* [Exercise description] Return every line from the listing where the word "averaged" occurs.

----------

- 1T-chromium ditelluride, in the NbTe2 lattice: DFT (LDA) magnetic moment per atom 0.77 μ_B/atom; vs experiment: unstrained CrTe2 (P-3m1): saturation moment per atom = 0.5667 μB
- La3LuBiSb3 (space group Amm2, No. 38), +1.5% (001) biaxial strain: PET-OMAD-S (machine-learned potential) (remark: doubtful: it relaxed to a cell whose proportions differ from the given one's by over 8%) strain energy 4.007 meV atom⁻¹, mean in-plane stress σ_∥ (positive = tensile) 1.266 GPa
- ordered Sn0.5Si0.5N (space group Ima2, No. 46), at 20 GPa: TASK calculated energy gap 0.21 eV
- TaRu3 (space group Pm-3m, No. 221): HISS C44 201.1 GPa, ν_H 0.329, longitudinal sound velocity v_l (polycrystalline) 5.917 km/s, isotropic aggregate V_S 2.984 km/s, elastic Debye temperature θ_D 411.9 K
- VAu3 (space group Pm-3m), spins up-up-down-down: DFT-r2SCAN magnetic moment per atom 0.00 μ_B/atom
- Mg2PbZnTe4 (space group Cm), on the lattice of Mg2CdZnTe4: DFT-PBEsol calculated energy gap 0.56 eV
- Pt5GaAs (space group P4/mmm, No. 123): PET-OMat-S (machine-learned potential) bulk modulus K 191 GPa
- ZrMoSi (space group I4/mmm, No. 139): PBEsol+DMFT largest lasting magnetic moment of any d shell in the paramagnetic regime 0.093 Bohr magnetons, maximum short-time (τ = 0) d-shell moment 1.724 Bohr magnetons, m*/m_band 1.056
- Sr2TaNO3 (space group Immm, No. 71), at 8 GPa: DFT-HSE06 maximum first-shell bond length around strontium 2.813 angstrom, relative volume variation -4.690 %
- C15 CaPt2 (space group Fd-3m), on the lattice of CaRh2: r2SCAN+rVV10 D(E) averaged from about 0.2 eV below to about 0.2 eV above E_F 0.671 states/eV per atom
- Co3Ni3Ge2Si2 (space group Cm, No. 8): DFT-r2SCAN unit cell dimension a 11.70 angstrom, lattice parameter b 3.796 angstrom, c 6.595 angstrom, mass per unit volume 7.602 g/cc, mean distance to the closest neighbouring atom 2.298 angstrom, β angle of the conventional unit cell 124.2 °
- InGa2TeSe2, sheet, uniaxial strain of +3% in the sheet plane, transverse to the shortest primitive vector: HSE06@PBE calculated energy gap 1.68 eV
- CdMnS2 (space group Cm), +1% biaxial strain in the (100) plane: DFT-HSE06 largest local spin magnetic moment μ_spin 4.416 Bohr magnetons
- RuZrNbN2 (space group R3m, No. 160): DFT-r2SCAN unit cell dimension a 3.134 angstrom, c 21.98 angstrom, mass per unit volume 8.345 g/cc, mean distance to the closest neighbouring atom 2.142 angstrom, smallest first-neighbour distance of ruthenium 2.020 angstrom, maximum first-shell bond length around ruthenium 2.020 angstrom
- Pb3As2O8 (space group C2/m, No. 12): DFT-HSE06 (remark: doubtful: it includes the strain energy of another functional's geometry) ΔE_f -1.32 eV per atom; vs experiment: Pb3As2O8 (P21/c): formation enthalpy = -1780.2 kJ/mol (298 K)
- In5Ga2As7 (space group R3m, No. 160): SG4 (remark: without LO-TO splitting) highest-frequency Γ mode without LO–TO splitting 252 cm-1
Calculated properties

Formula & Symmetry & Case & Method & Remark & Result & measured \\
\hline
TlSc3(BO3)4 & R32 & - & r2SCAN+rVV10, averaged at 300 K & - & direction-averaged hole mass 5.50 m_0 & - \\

----------

* [Reply]
- C15 CaPt2 (space group Fd-3m), on the lattice of CaRh2: r2SCAN+rVV10 D(E) averaged from about 0.2 eV below to about 0.2 eV above E_F 0.671 states/eV per atom
TlSc3(BO3)4 & R32 & - & r2SCAN+rVV10, averaged at 300 K & - & direction-averaged hole mass 5.50 m_0 & - \\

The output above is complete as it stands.